Tribeca Films
Unrated, 3 stars
There is perhaps no more potent topic in family dramas on screen, than the conflict between being an adequate parent and a self-fulfilling person too. And Paul Dano as a damaged rock musician facing the complete loss of custody of a child he has barely known in For Ellen, is nothing less than an audience reminder of the depth of character, passion and contemplation so often missing from the fast paced, all action and no talk tempo of most movies today.
Written and directed by South Korean born So Yong Kim (The Exploding Girl, Treeless Mountain), For Ellen is all the more remarkable as the work of a female filmmaker burrowing into the nearly destroyed male soul of her anguished protagonist. Though she has indicated in interviews that the story is based on her own troubled memories – or lack of them – of an absentee father.

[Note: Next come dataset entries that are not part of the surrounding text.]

Task: estimate the ML-r²SCAN result for crystalline HfC on an a-SiO₂ substrate (remark: a learned potential made the glass; this method failed a lab check).
Answer: eWF 4.30 eV

Task: estimate the ML-r²SCAN result for crystalline NbMnC₂ on an a-HfO₂ substrate, interfacial oxygen 4.5 nm⁻² (remark: a learned potential made the glass; this method failed a lab check).
Answer: eWF 4.10 eV

Q: What does ML-r²SCAN give for CuNb on an a-ZrO₂ substrate (remark: a learned potential made the glass; this method failed a lab check)?
A: The eWF is 3.98 eV.

Task: estimate the ML-r²SCAN result for Al3Zr on amorphous HfO2 with 4.5 O/nm² between them (remark: a learned potential made the glass; this method failed a lab check).
Answer: eWF 3.57 eV

Q: What does ML-r²SCAN give for Mn₃Cr on an a-Al₂O₃ substrate (remark: a learned potential made the glass; this method failed a lab check)?
A: The eWF is 4.19 eV.

Task: estimate the ML-r²SCAN result for NbSi on an a-HfO₂ substrate (remark: a learned potential made the glass; this method failed a lab check).
Answer: eWF 3.94 eV

Q: What does ML-r²SCAN give for Ti3Ir on amorphous HfSiO4 (remark: a learned potential made the glass; this method failed a lab check)?
A: The eWF is 3.94 eV.

Q: What does ML-r²SCAN give for Be₃Tl on an a-SiO₂ substrate (remark: a learned potential made the glass; this method failed a lab check)?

Dano is Joby in For Ellen, a Chicago aspiring rock performer who has almost but never quite made it as a star. Departing abruptly from Chicago, Joby is headed for a distant wintry suburb where he has agreed to sign divorce papers filed by his long estranged, angry wife Claire (Margarita Levieva. Because he presumably believes there’s money to be had by the concurrent sale of the home (though this is never quite made clear in a rather sketchy back story).
But when Joby arrives at the arranged meeting – where Claire refuses to speak to him and indicates that she will communicate with him solely through her lawyer – it is quickly made apparent that the main bargaining chip on the table is not the home, but rather the entire loss of custody of his six year old daughter Ellen (Shaylena Mandigo). And though Joby has only known the child briefly in infancy, the shocking finality of his loss of any possible identity as a parent immediately resets his priorities in a life, now suddenly torn between fatherhood and the long frustrating grasp at fame. Or maybe not.
And finding himself in an irreversible situation where he can either cooperate or face a drawn out court case that he’s advised he will lose anyway as a negligent father, Joby agrees to sign the divorce papers relinquishing custody. But only if he can spend one day visiting alone with a daughter he barely remembers.
And it is the sensitively crafted, difficult struggle of father and daughter to connect with one another, that forms the tender and awkward anchor of this story. In no small part exquisitely conveyed by Dano and Mandigo through the expression of awkward, emotions and raw truth – or the masking of truth – both connecting and alienating father and daughter.
Which – despite the dramatically marginal appearance of Jena Malone as an adoring flavor of the month groupie long nursing a burdensome love jones for the far more irritated than ecstatic musician – is the real romance here. And that forms the delicately nuanced unusual love story that is the heart of this movie.